Persistent difficult market conditions underlie the decision to make further savings, the company said in a press release issued Wednesday.
Annual operating costs for the company will thereby be reduced to about NOK 10 million ($1.2 million) after tax, with the programme taking virtually full effect from 2016.
“The board of North Energy must respond to the persistently difficult and to some extent deteriorating market conditions affecting our industry,” says chair Anders Onarheim.
“All the signs are that we must expect a tough market to endure for a long time to come and, against that backdrop, feel we must take additional responsible steps.”
The company said that, with a significant reduction in costs, limited future commitments and a reported cash position of NOK 260 million ($31.6 million) at June 30, it is fully funded until further with current activity levels.
“Robust finances are crucial in today’s market,” says Onarheim. “Our financial position gives us valuable flexibility with regard both to possible future commitments and to possible strategic choices of direction.”
The new cost measures involve further downsizing and the concentration of all activities in Oslo, North Energy said.
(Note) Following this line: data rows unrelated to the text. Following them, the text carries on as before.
Relaxed point defects in ZnMgAl2Ga2Te2Se6 (C2)

Each is one defect in a periodic cell, named by the atoms that it adds and removes. Nearby atoms may have rearranged, and its site needn't be the most stable one. Unless it was free, the lattice is the bulk crystal's, which may come from another functional.

Zn in place of one Ga atom (Al16Ga15Mg8Se48Te16Zn9, charge -1), relaxed in r2SCAN+rVV10:
112
Lattice="-8.2416 -11.0588 7.9882 8.2416 -11.0588 -7.9882 8.1988 -11.0588 8.0595" pbc="T T T"
Ga 6.167 -13.63 -5.943
Se 8.238 -12.371 -5.88
Al 4.122 -16.421 -3.986
Mg 8.23 -16.358 -3.972
Se 10.412 -14.984 -4.002
Mg 4.128 -10.827 -3.993
Se 6.312 -9.47 -4.022
Se 6.051 -14.982 -3.938
Se 4.123 -17.883 -2.065
Se 8.215 -12.394 -2.058
Se 4.13 -6.845 -2.091
Ga 6.193 -19.165 -2.016
Se 12.344 -17.904 -2.05
Se 4.167 -12.398 -1.961
Se 8.278 -17.927 -1.94
Te 2.086 -20.499 -0.156
Te 6.196 -14.966 -0.154
Te 2.082 -9.448 -0.166
Te 10.3 -20.508 -0.13
Zn 0.059 -22.087 -0.007
Zn 8.213 -22.091 0.031
Al -0.022 -16.602 0.049
Al 8.215 -16.588 0.039
Al 4.117 -11.06 0.016
Zn 4.124 -16.572 0.081
Te 6.123 -20.526 0.194
Te 14.382 -20.523 0.235
Te 2.024 -14.992 0.18
Te 10.253 -14.988 0.219
Te 6.147 -9.449 0.199
Te 2.03 -3.924 0.169
Se 4.048 -23.452 1.988
Se 12.282 -23.453 2.03
Se -0.103 -17.931 1.975
Se 8.155 -17.931 2.015
Se 4.07 -12.393 1.995
Se -0.057 -6.866 1.978
Ga 6.112 -24.688 2.075
Se 8.204 -23.429 2.139
Ga 10.238 -19.158 2.094
Zn 2.02 -19.147 2.082
Se 4.145 -17.896 2.13
Ga 6.151 -13.64 2.079
Se -0.021 -12.37 2.104
Se 8.227 -12.362 2.136
Ga 2.019 -8.108 2.06
Se 4.103 -6.845 2.122
Se 12.331 -17.91 2.155
Al 4.101 -27.476 4.033
Se 10.391 -26.04 4.013
Al 0.033 -21.944 4.028
Mg 4.044 -21.877 4.025
Al 8.201 -21.941 4.047
Se 6.261 -20.524 3.995
Al -4.11 -16.418 3.988
Mg -0.008 -16.376 3.957
Al 4.128 -16.419 3.984
Mg 8.201 -16.357 4.046
Se 2.178 -14.989 3.972
Se 10.391 -14.995 4.006
Al -0.015 -10.887 4.013
Mg -4.127 -10.827 4.01
Mg 4.106 -10.83 4.031
Se 6.285 -9.451 3.996
Se -1.943 -9.449 3.958
Mg 8.21 -27.421 4.054
Se 6.03 -26.04 4.081
Se 1.908 -20.525 4.097
Se 10.139 -20.511 4.099
Se -2.19 -14.974 4.051
Se 6.045 -14.951 4.102
Se 1.92 -9.452 4.066
Se 4.107 -17.886 5.924
Se -0.006 -12.375 5.917
Se 8.21 -12.384 5.944
Ga 6.195 -30.225 6.007
Ga 2.067 -24.689 5.993
Ga 10.288 -24.704 6.028
Se 8.208 -23.427 5.954
Ga -2.023 -19.171 5.955
Ga 6.173 -19.168 5.993
Se 0.044 -17.917 6.03
Ga 2.077 -13.651 5.968
Se -4.055 -12.421 6.018
Se 8.254 -28.967 6.096
Se 4.149 -23.46 6.064
Se 8.259 -17.932 6.078
Se 4.149 -12.397 6.063
Te 2.059 -20.495 7.848
Te -2.051 -14.981 7.84
Te 6.163 -26.019 7.861
Te 6.169 -14.978 7.878
Zn 4.1 -27.622 8.043
Zn -0.014 -22.098 8.013
Al 4.081 -22.118 8.036
Zn -4.131 -16.568 8
Al -0.022 -16.596 8.015
Zn 4.093 -16.571 8.034
Al -4.18 -11.055 7.985
Al 4.098 -11.055 8.039
Zn 8.197 -22.094 8.059
Al 8.199 -16.592 8.053
Te 6.116 -20.51 8.221
Te 2.009 -14.985 8.199
Se 4.021 -23.442 10.023
Se -0.075 -17.924 10
Ga 6.091 -24.701 10.097
Ga 1.998 -19.178 10.084
Se 4.079 -17.9 10.147
Al -0.023 -21.944 12.039
Se 1.899 -20.497 12.101
Ga 2.057 -24.693 13.991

This means that the Tromsø and Stavanger offices will be closed, the company explained.
“We can no longer justify today’s arrangement with several offices,” says Onarheim.
“We have therefore decided to concentrate the business in Oslo. That means further redundancies.”
“The approved cost cuts will have consequences for a number of employees,” says acting CEO Knut Sæberg.
“That is naturally regrettable, and we will support those affected to the best of our ability.”
In parallel with the programme of cost savings, North Energy is continuing its process of assessing different strategic directions for the company.
“Our mandate is to create shareholder value, and we are exploring a number of alternative strategic directions in that connection,” says Onarheim.
“These include possible mergers and amalgamations. We believe substantial synergies could lie in establishing larger and more robust companies.”